YOUR GOAL
Copy, exactly and without additions, every line in the records below from the one holding "C 6.214 -0.626 1.54" through the one holding "Si 21.322 -15.12 3.077", both ends included.

(SUPPLIED DATA)

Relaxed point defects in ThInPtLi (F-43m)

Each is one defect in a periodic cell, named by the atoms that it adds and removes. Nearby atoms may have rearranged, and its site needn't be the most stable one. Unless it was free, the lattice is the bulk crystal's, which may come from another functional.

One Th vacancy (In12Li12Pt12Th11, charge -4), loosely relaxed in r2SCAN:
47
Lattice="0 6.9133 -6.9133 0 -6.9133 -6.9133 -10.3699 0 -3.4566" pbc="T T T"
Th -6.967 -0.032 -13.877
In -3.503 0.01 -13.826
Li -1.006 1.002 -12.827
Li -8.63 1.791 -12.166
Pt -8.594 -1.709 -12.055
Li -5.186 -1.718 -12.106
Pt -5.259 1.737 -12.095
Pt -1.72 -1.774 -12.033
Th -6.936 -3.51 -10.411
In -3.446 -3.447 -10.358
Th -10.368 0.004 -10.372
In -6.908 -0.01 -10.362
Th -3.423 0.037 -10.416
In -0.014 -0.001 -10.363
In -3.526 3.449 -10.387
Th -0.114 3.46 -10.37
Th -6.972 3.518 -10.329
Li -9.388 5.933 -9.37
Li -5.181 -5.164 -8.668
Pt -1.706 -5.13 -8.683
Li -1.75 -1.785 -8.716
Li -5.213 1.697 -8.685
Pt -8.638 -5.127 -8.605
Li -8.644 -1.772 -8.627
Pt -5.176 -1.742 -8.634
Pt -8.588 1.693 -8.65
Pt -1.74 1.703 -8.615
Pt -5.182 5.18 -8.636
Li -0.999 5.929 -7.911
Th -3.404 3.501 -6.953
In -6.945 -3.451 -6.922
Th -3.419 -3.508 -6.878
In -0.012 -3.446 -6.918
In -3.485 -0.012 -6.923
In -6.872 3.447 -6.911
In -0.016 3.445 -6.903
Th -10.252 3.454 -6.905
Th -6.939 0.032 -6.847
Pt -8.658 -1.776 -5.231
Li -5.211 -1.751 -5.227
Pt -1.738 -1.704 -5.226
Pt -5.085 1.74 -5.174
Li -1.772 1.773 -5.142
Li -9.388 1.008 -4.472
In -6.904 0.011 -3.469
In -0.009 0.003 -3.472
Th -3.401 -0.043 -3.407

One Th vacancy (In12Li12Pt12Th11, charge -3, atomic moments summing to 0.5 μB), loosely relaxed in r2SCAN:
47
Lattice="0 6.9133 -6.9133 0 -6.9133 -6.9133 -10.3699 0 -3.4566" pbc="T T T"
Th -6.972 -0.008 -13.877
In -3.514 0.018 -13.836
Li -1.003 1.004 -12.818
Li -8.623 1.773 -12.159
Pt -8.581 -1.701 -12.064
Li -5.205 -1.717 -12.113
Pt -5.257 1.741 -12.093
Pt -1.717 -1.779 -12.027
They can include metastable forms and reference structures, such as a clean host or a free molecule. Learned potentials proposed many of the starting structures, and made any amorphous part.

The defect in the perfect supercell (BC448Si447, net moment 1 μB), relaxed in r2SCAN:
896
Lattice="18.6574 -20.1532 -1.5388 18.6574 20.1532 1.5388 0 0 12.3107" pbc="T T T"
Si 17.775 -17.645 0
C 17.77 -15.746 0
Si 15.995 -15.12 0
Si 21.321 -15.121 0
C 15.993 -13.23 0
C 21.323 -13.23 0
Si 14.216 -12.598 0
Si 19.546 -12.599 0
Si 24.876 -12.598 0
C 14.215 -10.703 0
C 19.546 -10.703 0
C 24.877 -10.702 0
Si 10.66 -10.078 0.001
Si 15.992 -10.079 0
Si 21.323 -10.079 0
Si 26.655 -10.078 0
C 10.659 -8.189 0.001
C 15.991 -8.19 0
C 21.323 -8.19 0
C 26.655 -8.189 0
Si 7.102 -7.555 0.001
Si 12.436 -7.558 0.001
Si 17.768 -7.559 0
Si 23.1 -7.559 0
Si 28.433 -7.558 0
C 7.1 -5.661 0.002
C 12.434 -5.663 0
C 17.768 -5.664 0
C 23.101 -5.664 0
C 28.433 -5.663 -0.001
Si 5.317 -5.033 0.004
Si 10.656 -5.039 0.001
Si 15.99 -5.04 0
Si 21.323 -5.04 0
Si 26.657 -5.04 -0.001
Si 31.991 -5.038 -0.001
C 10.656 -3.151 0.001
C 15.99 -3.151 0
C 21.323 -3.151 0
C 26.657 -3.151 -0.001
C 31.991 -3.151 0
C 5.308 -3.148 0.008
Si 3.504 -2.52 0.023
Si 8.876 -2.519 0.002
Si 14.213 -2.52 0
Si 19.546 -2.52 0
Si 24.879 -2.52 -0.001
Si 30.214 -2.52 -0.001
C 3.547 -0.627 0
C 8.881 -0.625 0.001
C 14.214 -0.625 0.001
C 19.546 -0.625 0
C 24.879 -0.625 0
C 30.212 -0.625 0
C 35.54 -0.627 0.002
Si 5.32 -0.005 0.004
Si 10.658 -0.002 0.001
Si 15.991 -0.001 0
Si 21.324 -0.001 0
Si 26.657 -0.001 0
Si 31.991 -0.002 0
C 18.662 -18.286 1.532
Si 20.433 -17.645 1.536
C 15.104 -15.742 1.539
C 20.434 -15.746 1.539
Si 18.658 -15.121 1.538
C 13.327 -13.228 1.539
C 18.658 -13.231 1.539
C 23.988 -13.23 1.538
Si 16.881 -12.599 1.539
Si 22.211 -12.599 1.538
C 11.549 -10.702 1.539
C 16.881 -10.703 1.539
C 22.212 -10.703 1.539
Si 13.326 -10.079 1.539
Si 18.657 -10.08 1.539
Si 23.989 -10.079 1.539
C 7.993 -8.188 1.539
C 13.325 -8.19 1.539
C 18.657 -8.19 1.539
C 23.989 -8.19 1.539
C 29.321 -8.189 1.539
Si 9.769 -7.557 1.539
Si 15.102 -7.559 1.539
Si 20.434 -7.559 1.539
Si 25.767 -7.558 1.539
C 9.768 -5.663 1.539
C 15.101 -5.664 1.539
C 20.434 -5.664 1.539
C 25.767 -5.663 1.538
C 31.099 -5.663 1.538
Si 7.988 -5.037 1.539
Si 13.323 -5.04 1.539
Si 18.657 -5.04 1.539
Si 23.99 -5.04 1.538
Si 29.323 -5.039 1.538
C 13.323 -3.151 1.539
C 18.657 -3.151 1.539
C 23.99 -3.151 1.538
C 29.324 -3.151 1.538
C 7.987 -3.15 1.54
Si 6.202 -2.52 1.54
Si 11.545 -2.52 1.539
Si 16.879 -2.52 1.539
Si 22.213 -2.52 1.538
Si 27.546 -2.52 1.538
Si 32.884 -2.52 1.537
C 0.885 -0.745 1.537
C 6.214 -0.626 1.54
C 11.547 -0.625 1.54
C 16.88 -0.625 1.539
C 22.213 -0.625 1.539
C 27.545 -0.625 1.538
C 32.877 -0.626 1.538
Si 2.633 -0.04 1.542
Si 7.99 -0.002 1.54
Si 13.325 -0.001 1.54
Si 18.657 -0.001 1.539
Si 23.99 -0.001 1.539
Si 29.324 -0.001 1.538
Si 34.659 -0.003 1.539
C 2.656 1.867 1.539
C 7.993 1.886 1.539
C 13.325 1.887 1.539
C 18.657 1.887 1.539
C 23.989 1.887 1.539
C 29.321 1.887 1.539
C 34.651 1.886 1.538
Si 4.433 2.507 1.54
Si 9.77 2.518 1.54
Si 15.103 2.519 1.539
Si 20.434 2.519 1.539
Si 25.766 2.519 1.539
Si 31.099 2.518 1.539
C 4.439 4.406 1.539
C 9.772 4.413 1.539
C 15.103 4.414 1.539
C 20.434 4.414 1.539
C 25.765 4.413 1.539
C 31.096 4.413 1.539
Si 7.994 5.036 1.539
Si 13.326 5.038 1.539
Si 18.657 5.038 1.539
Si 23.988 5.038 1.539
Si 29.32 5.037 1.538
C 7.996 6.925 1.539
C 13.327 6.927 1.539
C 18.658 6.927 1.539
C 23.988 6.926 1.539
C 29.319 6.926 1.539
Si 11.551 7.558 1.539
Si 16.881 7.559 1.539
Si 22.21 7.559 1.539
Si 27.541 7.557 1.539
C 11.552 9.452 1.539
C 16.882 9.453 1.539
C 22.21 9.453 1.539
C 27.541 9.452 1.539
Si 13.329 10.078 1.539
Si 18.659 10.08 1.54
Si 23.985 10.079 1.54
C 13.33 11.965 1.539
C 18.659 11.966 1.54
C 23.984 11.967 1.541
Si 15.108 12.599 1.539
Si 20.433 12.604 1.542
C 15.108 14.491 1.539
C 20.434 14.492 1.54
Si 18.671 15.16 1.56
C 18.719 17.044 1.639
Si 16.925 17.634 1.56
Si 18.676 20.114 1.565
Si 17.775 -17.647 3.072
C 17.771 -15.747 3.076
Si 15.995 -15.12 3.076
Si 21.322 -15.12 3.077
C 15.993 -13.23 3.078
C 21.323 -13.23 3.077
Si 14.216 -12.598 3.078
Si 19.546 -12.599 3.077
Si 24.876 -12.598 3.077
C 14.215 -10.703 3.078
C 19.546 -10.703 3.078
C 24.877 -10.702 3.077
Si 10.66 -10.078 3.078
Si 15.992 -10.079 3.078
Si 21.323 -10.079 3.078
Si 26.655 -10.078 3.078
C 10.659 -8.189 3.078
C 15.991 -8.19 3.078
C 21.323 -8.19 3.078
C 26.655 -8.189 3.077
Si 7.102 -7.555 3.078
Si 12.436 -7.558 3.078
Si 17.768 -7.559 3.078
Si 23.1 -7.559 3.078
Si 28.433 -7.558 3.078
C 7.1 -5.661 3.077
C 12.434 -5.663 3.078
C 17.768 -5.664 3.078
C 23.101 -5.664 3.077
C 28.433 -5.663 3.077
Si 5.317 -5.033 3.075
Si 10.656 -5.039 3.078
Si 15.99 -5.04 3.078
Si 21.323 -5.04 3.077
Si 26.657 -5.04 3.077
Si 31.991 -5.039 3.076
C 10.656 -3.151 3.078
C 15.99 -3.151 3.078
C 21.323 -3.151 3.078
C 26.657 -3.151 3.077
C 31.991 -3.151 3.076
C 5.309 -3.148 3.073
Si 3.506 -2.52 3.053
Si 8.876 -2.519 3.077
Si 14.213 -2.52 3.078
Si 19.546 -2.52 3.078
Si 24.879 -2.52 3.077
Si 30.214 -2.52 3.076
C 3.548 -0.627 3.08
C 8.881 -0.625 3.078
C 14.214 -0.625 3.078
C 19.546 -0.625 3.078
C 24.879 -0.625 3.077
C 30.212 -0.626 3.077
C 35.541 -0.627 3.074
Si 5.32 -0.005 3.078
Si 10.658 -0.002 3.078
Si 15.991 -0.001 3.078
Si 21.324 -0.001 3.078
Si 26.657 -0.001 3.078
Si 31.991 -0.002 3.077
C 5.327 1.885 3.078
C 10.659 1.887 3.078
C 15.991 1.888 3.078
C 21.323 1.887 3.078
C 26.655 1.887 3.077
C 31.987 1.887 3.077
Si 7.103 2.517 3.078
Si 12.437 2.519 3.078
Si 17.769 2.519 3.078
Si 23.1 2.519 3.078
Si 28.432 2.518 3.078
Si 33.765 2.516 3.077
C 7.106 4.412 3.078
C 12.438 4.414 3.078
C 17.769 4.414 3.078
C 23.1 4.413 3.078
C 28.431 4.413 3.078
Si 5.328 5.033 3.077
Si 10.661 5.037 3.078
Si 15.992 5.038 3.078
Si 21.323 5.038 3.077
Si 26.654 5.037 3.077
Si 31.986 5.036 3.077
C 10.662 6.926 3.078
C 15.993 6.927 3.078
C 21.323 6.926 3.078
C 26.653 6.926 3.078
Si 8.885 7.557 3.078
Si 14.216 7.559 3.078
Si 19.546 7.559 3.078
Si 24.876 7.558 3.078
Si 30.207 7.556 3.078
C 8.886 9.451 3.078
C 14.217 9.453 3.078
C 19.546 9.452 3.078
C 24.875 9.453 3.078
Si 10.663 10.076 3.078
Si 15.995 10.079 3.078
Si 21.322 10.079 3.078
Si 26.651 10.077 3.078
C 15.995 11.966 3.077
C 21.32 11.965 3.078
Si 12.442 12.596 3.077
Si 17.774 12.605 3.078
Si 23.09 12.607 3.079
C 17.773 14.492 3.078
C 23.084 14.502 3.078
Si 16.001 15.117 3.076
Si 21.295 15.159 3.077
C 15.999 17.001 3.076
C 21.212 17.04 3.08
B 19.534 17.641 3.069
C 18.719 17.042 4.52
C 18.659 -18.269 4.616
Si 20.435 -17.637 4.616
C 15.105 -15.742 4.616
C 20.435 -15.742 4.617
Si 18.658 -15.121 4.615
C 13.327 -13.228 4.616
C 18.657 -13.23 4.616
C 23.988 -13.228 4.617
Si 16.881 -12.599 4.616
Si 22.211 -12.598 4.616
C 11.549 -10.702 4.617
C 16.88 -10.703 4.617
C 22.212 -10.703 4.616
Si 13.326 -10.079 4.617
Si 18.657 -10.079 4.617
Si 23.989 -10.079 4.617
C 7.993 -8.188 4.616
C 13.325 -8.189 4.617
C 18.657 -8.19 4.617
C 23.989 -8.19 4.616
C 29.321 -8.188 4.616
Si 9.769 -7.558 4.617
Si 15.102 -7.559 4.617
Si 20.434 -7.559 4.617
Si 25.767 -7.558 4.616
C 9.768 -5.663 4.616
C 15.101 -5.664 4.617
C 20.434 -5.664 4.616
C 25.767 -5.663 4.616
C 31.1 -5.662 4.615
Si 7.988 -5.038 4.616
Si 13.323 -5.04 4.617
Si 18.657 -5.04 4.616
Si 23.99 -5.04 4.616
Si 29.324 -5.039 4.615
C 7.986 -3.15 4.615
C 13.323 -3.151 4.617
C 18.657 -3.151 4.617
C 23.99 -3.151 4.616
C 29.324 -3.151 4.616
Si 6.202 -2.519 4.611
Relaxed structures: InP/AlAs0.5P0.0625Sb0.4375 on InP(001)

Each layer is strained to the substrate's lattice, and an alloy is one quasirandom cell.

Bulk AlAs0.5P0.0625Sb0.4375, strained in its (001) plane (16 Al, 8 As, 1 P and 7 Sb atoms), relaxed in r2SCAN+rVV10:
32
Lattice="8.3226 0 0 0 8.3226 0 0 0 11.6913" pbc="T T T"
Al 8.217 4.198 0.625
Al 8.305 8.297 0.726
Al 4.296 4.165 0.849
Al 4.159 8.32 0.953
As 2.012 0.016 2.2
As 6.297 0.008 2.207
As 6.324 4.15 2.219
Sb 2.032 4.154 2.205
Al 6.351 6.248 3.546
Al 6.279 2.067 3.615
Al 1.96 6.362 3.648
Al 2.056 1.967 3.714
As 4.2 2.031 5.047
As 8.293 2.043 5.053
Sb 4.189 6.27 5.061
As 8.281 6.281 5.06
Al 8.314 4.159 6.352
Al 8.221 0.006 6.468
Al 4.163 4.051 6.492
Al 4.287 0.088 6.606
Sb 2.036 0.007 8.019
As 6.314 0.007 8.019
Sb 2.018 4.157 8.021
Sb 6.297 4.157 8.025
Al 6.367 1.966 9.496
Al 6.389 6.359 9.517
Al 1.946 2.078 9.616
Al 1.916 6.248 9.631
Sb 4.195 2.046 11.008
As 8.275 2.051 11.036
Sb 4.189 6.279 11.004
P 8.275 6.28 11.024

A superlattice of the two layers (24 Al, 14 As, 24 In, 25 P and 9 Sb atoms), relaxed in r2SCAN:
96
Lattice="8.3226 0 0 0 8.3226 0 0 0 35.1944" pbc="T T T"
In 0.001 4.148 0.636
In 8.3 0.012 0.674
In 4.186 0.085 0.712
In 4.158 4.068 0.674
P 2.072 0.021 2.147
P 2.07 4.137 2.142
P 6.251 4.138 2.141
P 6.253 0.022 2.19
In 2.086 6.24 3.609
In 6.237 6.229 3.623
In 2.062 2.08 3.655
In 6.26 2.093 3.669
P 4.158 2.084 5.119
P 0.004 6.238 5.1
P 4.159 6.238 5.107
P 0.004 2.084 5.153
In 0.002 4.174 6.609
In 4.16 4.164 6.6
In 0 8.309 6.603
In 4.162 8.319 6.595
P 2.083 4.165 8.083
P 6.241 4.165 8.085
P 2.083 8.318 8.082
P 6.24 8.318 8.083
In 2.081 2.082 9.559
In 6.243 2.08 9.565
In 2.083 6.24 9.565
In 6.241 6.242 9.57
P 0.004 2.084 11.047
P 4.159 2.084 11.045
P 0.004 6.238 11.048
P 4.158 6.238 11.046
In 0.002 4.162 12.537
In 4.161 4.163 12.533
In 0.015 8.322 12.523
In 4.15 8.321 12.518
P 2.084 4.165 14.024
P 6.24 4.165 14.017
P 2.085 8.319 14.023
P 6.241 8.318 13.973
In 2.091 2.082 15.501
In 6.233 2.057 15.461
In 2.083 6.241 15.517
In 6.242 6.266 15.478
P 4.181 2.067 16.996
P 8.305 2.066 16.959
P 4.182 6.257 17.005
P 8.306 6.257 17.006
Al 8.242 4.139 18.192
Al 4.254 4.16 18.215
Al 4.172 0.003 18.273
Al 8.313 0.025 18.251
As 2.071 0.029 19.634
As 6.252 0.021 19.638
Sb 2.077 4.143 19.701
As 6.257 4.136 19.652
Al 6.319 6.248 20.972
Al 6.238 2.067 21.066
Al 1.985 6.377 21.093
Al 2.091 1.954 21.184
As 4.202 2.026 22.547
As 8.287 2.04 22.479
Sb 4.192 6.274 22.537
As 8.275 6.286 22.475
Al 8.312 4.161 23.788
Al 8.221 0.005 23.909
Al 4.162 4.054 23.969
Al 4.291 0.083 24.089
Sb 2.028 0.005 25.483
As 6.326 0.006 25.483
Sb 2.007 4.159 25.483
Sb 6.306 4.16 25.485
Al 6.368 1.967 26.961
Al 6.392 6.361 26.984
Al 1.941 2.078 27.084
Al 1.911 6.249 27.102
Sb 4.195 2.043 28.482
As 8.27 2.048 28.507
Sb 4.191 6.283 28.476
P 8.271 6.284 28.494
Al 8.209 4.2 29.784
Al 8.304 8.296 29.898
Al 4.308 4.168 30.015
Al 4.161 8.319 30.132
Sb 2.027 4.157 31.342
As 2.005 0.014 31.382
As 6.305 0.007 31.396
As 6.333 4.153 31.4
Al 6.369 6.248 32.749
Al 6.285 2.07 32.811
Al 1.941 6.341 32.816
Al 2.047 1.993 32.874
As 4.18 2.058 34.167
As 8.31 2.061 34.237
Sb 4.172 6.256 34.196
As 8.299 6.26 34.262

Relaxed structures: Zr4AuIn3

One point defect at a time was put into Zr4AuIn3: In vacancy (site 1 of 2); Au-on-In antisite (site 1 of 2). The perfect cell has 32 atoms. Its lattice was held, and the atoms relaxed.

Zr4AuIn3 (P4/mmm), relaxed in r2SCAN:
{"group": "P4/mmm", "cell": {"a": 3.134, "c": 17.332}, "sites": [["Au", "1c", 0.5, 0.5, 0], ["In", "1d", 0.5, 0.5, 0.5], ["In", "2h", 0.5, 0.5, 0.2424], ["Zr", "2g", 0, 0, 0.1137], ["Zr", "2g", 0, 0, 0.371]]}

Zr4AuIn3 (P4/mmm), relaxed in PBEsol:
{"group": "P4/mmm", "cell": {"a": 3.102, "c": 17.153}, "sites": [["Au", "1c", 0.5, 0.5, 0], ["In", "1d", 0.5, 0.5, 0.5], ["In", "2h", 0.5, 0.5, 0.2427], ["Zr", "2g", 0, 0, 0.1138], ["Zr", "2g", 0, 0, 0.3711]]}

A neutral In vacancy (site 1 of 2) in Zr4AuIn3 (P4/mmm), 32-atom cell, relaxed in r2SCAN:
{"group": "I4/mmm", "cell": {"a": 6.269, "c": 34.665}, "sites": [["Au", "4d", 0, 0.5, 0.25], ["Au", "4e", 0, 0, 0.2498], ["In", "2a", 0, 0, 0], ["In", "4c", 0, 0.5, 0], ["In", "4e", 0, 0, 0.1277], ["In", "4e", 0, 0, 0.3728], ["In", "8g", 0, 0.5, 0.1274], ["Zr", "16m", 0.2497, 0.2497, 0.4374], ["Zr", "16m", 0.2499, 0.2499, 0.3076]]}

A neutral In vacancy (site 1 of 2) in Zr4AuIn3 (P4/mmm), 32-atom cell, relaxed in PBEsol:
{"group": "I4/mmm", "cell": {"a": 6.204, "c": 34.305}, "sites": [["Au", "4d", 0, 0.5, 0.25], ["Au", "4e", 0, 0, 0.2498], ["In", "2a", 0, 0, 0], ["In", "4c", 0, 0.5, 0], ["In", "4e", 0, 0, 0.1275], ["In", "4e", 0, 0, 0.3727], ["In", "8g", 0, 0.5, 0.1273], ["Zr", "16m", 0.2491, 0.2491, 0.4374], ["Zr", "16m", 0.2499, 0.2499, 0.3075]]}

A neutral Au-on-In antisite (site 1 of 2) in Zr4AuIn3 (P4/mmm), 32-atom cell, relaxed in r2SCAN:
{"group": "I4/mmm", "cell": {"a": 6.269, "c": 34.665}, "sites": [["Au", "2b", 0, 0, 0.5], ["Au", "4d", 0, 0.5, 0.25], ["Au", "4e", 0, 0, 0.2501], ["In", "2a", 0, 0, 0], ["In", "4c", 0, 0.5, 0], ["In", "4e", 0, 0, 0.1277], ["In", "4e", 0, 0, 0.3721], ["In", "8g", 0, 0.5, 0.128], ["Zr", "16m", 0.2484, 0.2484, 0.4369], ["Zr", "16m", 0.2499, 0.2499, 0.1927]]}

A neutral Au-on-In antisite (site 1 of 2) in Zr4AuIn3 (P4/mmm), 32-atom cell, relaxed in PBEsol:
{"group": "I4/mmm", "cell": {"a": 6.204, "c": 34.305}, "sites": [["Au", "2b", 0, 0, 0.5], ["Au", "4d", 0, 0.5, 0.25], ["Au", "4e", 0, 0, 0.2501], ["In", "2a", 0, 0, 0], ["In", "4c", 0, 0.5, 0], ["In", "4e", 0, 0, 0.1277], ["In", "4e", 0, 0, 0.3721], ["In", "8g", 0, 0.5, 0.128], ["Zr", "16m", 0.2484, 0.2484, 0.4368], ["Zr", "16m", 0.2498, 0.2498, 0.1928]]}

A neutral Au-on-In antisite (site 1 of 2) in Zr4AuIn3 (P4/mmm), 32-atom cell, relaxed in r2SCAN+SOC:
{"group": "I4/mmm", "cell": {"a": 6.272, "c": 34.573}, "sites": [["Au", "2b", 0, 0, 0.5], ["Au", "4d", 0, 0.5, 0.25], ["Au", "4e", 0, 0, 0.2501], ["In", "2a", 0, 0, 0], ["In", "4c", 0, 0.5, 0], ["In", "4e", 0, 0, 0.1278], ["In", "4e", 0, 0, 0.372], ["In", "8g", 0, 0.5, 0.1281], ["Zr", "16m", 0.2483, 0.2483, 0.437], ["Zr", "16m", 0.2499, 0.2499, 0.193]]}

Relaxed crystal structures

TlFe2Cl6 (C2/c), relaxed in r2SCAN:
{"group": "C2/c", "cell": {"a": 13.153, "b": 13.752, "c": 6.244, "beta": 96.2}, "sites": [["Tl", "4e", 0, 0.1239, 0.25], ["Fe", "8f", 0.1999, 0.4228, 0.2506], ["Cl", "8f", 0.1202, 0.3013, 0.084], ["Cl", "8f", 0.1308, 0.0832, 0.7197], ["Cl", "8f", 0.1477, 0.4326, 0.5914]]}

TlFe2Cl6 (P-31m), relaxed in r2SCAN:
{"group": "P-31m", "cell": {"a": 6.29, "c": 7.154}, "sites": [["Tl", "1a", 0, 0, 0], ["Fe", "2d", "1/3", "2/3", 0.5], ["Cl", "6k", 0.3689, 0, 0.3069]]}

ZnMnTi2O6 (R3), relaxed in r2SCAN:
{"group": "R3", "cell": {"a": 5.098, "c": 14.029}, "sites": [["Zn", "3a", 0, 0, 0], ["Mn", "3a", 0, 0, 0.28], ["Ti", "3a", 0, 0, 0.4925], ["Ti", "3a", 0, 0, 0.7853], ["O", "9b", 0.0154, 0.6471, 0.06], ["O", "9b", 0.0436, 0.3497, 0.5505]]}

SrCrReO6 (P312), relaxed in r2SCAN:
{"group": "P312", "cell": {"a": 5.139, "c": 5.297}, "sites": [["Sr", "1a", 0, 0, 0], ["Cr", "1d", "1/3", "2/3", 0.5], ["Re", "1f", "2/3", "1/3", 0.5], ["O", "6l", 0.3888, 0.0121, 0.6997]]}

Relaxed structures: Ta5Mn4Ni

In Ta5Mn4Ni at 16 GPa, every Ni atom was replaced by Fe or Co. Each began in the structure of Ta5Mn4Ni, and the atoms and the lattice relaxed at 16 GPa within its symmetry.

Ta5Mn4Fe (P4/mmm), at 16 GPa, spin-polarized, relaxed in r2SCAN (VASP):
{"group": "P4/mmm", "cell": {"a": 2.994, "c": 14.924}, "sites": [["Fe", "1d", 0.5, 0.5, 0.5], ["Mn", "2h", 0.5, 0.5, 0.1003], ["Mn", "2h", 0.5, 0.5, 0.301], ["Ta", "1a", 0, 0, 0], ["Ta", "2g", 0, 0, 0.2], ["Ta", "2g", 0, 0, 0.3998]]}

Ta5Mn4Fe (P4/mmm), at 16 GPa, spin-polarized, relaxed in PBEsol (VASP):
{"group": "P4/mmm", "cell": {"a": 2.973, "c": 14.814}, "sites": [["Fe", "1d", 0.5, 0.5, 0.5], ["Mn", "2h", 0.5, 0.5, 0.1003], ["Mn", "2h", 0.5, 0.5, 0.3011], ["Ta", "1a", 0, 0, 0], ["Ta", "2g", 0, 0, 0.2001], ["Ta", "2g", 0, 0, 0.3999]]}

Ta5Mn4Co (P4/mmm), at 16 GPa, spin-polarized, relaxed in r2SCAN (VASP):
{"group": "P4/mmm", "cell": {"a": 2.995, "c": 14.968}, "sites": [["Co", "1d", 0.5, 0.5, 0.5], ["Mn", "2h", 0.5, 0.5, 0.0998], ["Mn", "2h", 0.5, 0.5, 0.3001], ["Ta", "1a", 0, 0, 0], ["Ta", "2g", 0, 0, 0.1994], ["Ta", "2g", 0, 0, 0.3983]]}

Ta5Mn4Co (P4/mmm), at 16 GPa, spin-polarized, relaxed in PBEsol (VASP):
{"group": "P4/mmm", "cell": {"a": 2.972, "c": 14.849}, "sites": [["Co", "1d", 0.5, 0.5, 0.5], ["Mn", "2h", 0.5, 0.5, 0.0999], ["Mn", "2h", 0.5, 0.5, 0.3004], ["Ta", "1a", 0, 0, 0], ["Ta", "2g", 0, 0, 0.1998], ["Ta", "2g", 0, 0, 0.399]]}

(End SUPPLIED DATA)

REPLY
C 6.214 -0.626 1.54
C 11.547 -0.625 1.54
C 16.88 -0.625 1.539
C 22.213 -0.625 1.539
C 27.545 -0.625 1.538
C 32.877 -0.626 1.538
Si 2.633 -0.04 1.542
Si 7.99 -0.002 1.54
Si 13.325 -0.001 1.54
Si 18.657 -0.001 1.539
Si 23.99 -0.001 1.539
Si 29.324 -0.001 1.538
Si 34.659 -0.003 1.539
C 2.656 1.867 1.539
C 7.993 1.886 1.539
C 13.325 1.887 1.539
C 18.657 1.887 1.539
C 23.989 1.887 1.539
C 29.321 1.887 1.539
C 34.651 1.886 1.538
Si 4.433 2.507 1.54
Si 9.77 2.518 1.54
Si 15.103 2.519 1.539
Si 20.434 2.519 1.539
Si 25.766 2.519 1.539
Si 31.099 2.518 1.539
C 4.439 4.406 1.539
C 9.772 4.413 1.539
C 15.103 4.414 1.539
C 20.434 4.414 1.539
C 25.765 4.413 1.539
C 31.096 4.413 1.539
Si 7.994 5.036 1.539
Si 13.326 5.038 1.539
Si 18.657 5.038 1.539
Si 23.988 5.038 1.539
Si 29.32 5.037 1.538
C 7.996 6.925 1.539
C 13.327 6.927 1.539
C 18.658 6.927 1.539
C 23.988 6.926 1.539
C 29.319 6.926 1.539
Si 11.551 7.558 1.539
Si 16.881 7.559 1.539
Si 22.21 7.559 1.539
Si 27.541 7.557 1.539
C 11.552 9.452 1.539
C 16.882 9.453 1.539
C 22.21 9.453 1.539
C 27.541 9.452 1.539
Si 13.329 10.078 1.539
Si 18.659 10.08 1.54
Si 23.985 10.079 1.54
C 13.33 11.965 1.539
C 18.659 11.966 1.54
C 23.984 11.967 1.541
Si 15.108 12.599 1.539
Si 20.433 12.604 1.542
C 15.108 14.491 1.539
C 20.434 14.492 1.54
Si 18.671 15.16 1.56
C 18.719 17.044 1.639
Si 16.925 17.634 1.56
Si 18.676 20.114 1.565
Si 17.775 -17.647 3.072
C 17.771 -15.747 3.076
Si 15.995 -15.12 3.076
Si 21.322 -15.12 3.077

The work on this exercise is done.